Blank: We kind of laugh about that when we hear it said that way, but in the United States, that's still kind of true. I mean, the east coast, when you went to work for a company, the notion that you might leave in less than 20 years and not die with a watch from the company was just unfathomable. You worked and you had the loyalty to a place that paid your check. Now, one can understand all those virtues, but what makes Silicon Valley great is actually the cross fertilization and cross pollination which is so non-cultural to the rest of the US and the world. It's a unique aspect. And why it happened here? When you go somewhere where there's no family, there's no social norms and there's no cultural pressure, you will behave differently than you would if your cousins and mother and friends were living down the street. I think this is one of the most, one of the least understood parts about an entrepreneurial cluster. Think about it. Silicon …

Kedrosky: Yeah, I think …

Blank: … [inaudible]. Let me just make the punch line here. Silicon Valley is still great, not because of the people that live here. It's because of the people it attracts. This is a big idea that most – you know, when I get the clusters from around the world asking me the classic, “How do I make a Silicon Valley,” I've got to tell them the most heretical thing and they don't want to hear it. And I tell them it's not going to be about providing jobs for the people that already live there. And when you're telling that to a local regional or a chamber of commerce, you know, they're looking to employ the people they have. Where the Valley is great is that it still continues to suck the best and the brightest from not just the United States, but from the entire world. That's what, that at its core is what makes an innovation cluster. Does that make sense?

Kedrosky: Yeah. I love that point and I think, as you say, that's vastly overlooked and you put it in a crisp way that I think, you know, I probably should have put myself a number of times. But I mean, the point being that it brings people in, it's in this constant state of flux, all of these people are sort of aliens from themselves and from their environment because they've left where they've come from and they're in a new place with new norms and that lets them take risks and be a different person.

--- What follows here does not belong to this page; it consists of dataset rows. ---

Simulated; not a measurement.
{"formula": "MgPd2Sn", "space_group": "P4/mmm", "property": "Mössbauer parameters", "of": {"nucleus": "119Sn"}, "method": {"name": "r²SCAN", "program": "dft", "known_error": "In our tests its isomer shifts missed 27 measured ones by 0.12 mm/s on average, and its splittings were typically a quarter off, and too large for tin(II)."}, "notes": ["The parameters are for atoms at rest. Velocities are for the γ ray of 23.87 keV. The splitting has the sign of eQVzz, for the excited level's tabulated quadrupole moment Q of −132 mb (Stone, IAEA, INDC(NDS)-0833, 2021).", "The isomer shift is against CaSnO₃ or SnO₂, from the density at the nucleus by a straight line that is fitted to the measured shifts of 27 sites. How well it ranks similar crystals hasn't been tested.", "Spin–orbit coupling is left out, which can move the gradients at and beside Sn. In our tests it moved some heavy elements' by next to nothing, and Bi's in Bi₂Se₃ by over half."], "values": {"sites": {"Sn": {"isomer_shift_mm_per_s": 1.49, "quadrupole_splitting_mm_per_s": -0.68, "Vzz_1e21_V_per_m2": 8.24, "asymmetry": 0, "Vzz_axis": "along c"}}}, "structure": {"cell": {"a": 4.465, "c": 3.368}, "sites": [["Mg", "1a", 0, 0, 0], ["Pd", "2e", 0, 0.5, 0.5], ["Sn", "1c", 0.5, 0.5, 0]], "relaxed_in": "r²SCAN", "starting_structure": "a calculated one from the Open Quantum Materials Database"}, "ground_state": {"method": "r²SCAN", "program": "dft", "energy_above_hull_meV_per_atom": 32, "magnetic_order": "none"}, "notes_on_the_results": {"notes": ["By Löwdin's projections, Sn's valence shell holds 1.41 s and 3.08 p electrons, of which the p orbital along the axis of Vzz holds 0.87 electrons, and the two across it 1.10 each on average. These counts move charge from anions to cations, so they compare only between sites with like neighbours, and to about 0.03 electron. In our tests such counts followed large changes of a gradient, but not always those of about 10%. In a few test crystals an s electron was worth about +3.6 mm/s of shift, and a p electron −0.4.", "The remaining notes are on the crystal's structure and ground state.", "The crystal lies 32 meV per atom above another structure of this formula, one from the Materials Project in space group Fm-3m."]}, "run_times": {"this_property": ["r²SCAN single point with electric field gradients (4 atoms, 14,904 k-points): 21 s on 16 vCPUs (Intel Xeon).", "r²SCAN single point with electric field gradients (4 atoms, 5,508 k-points): 33 s on 4 vCPUs (Intel Xeon).", "r²SCAN single point (4 atoms, 3,146 k-points): 36 s on 4 vCPUs (Intel Xeon).", "Together these used 10 vCPU-minutes."]}}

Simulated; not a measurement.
{"formula": "Rh3Sn", "space_group": "I4/mmm", "property": "magnetocrystalline anisotropy and orbital moments", "method": {"name": "r²SCAN with spin–orbit coupling, by second variation with a local stand-in for r²SCAN's exchange–correlation kernel in the spins' response", "program": "dft", "known_error": "On 20 ferromagnetic metals in our tests, given their measured structures and orders, it had the measured easy direction for 15 and the anisotropy constant within a factor of two for 10, but another order can reverse its sign."}, "notes": ["Orbital moments are means over a site's atoms, within atomic spheres, in second variation, and positive where parallel to the atom's spin.", "The finest k-mesh has 16,200 points, with 46 empty bands and a smearing of 0.1 eV.", "The anisotropy is for 0 K, and includes the dipolar energy. We haven't tested the orbital moments against measurements.", "An element's sites are numbered as they come in the structure.", "The remaining notes are on the crystal's structure and ground state.", "The magnetic orders were compared without spin–orbit coupling, which is strong on Rh, and can change which is lowest."], "caution": "The crystal's structure or ground state is in some doubt; see the notes after the results.", "values": {"anisotropy_constant_MJ_per_m3": -0.76, "anisotropy_energy_meV_per_magnetic_atom": -0.096, "easy_plane_at_right_angles_to": "c", "direction_is_clear_of_the_k_point_error": true, "spin_magnetisation_T": 0.16, "orbital_moments_μB": {"spins along c": {"Rh1": 0.068, "Rh2": 0.0}, "spins along a": {"Rh1": 0.026, "Rh2": 0.006}}}, "structure": {"cell": {"a": 3.996, "c": 7.579}, "sites": [["Rh", "2a", 0, 0, 0], ["Rh", "4d", 0, 0.5, 0.25], ["Sn", "2b", 0, 0, 0.5]], "relaxed_in": "r²SCAN", "starting_structure": "a calculated one from the Materials Project"}, "ground_state": {"method": "r²SCAN", "program": "dft", "energy_above_hull_meV_per_atom": 21, "magnetic_order": "ferromagnetic"}, "notes_on_the_results": {"notes": ["Spin–orbit coupling is added to the collinear state by second variation. In r²SCAN the spin moments within atomic spheres are Rh1 0.44, Rh2 0.23 μB.", "The spins lie in the plane at right angles to c. Along c they cost 0.096 meV per magnetic atom more, so K = −0.76 MJ/m³, to within about 0.08 from the k-points and their smearing.", "In meV per magnetic atom, the energy along a less that along c is made of −0.096 from spin–orbit coupling in second variation and +0.000 from the dipolar fields of every atom's moment (without a sample's shape). Half the change in each element's spin–orbit energy is Rh −0.112, Sn +0.011. That splits what two elements cause together equally between them, and would add up to the first part if second order were exact.", "The anisotropy field 2|K|/M would be 11.9 T, but no field, magnetic hardness or energy product is given as a value where μ₀M is under 0.2 T.", "The remaining notes are on the crystal's structure and ground state.", "The crystal lies 21 meV per atom above another structure of this formula, one from our own calculations in space group I4/mmm too but with its atoms arranged differently.", "DFT often gives a metal weak moments that the real one lacks, so this one's may not be real."]}, "run_times": {"this_property": ["r²SCAN single point with force-theorem magnetic anisotropy, 2 runs (4 atoms, 600 k-points, spin-polarised): 20 s and 66 s (4,800-point k-mesh for the non-self-consistent bands) on 4 vCPUs (AMD EPYC).", "r²SCAN single point with force-theorem magnetic anisotropy (4 atoms, 600 k-points, 16,200-point k-mesh for the non-self-consistent bands, spin-polarised): 74 s on 16 vCPUs (AMD EPYC).", "pymatgen, Ewald sums of magnetic dipoles: 2 s on 4 vCPUs (AMD EPYC).", "Together these used 26 vCPU-minutes."]}}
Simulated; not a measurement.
{"formula": "K3MgIn3Br8", "space_group": "R-3m", "property": "orbital make-up of the electronic states", "method": {"name": "r²SCAN+rVV10, with Löwdin's projections of the states", "program": "our DFT code", "known_error": "In our tests on 61 crystals, our DFT code and VASP agreed within 0.05 eV on a centre and 1 point on a share nine times in ten, but another choice of orbitals often changes a share by 10 to 60% of itself, and typically moves a centre by 0.1 eV, or by 0.3 for an early metal's d and 0.7 for a metal's p."}, "notes": ["Our DFT code projects the states on free atoms' orbitals, made orthogonal by Löwdin's method, and our own script averages over energy, so counts and shares are approximate.", "A shell's centre is the mean energy of the middle 80% of its filled states, over all its element's atoms, and its marks are the means around their 10% and 90% points. Its count includes its share of the bonds, so a formally empty shell has one too.", "Energies are from the valence-band top, and states are counted down to −17 eV. A shell may have gaps between its marks, so its centre is a mean and needn't be a level. Weight in a distant band can pull a mark far out, and the centre too.", "The shares of the highest filled and the lowest empty state are means over any states that are degenerate with them. Those within 0.3 eV can differ, since a flatter band nearby can outweigh that state.", "The rest of the states lies in shells that aren't named, such as most elements' outer s, or in no orbital, as between the atoms. Most metals' empty p shells aren't projected on, so their neighbours' counts and shares take in part of that weight.", "These states are calculated without spin–orbit coupling, which would split Br 4p and In 5p.", "The remaining notes are on the crystal's structure and ground state.", "The gap of a halide in r²SCAN+rVV10 is typically 25 to 35% too narrow, by our tests."], "values": {"filled_shells": {"K 3p": {"electrons_per_atom": 6.0, "centre_eV": -12.96, "lower_mark_eV": -13.1, "upper_mark_eV": -12.9}, "In 5s": {"electrons_per_atom": 1.9, "centre_eV": -2.3, "lower_mark_eV": -4.2, "upper_mark_eV": -0.2}, "In 5p": {"electrons_per_atom": 0.8, "centre_eV": null, "lower_mark_eV": null, "upper_mark_eV": -2.0}, "Br 4p": {"electrons_per_atom": 5.6, "centre_eV": -2.26, "lower_mark_eV": -3.6, "upper_mark_eV": -1.3}}, "shares_within_0.3_eV_of_the_valence_band_top_percent": {"Br 4p": 54, "In 5s": 44, "the rest": 2}, "shares_within_0.3_eV_of_the_conduction_band_bottom_percent": {"In 5p": 75, "Br 4p": 7, "In 5s": 1, "the rest": 17}, "shares_of_the_highest_filled_state_percent": {"Br 4p": 59, "In 5s": 39, "the rest": 1}, "shares_of_the_lowest_empty_state_percent": {"In 5p": 61, "Br 4p": 1, "the rest": 37}}, "structure": {"cell": {"a": 9.118, "c": 22.707}, "sites": [["K", "9d", 0.5, 0, 0.5], ["Mg", "3b", 0, 0, 0.5], ["In", "9e", 0.5, 0, 0], ["Br", "6c", 0, 0, 0.2478], ["Br", "18h", 0.1406, 0.8594, 0.5692]], "relaxed_in": "r²SCAN+rVV10", "starting_structure": "a calculated one from the Alexandria database"}, "ground_state": {"method": "r²SCAN+rVV10", "program": "our DFT code", "energy_above_hull_meV_per_atom": 62, "magnetic_order": "none"}, "notes_on_the_results": {"notes": ["Part of In 5p lies far down, among the s bands, which pull its lower mark down to −14.5 eV, and can pull its centre too, which comes out at −4.28 eV, so neither is given as a value.", "The highest energy at which K 3p holds most of the states is −12.80 eV, and the next band begins 8.35 eV above that."]}, "run_times": {"this_property": ["Our DFT code, r²SCAN+rVV10 single point with density of states (15 atoms, 4×4×4 k-mesh, 8×8×8 k-mesh for the density of states): 54 s on 16 vCPUs (Intel Xeon)."]}}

Blank: Ah. Now, and you just said, you know, the obvious that people miss. Silicon Valley is thought of as a risk-taking culture. Now think about it. Would you take risks the same way if mom and dad were down the block and they were watching every move you would make? Of course not. I mean, it's just common sense when you frame it like that. You don't know how it would be different, but almost anybody would admit, “Yeah, I guess I would be a little more conservative about my job choices, about how much money and about putting my – mortgaging my house to start something new.” Silicon Valley had the constraints, the cultural constraints, loosened in a way that was completely unplanned and still not understood. And so I think the culture [inaudible] the risk-taking, not vice versa. That is, people say this is a risk-taking culture and I kind of laugh going, yeah, but it wasn't, it's not a planned community here. Does that make sense?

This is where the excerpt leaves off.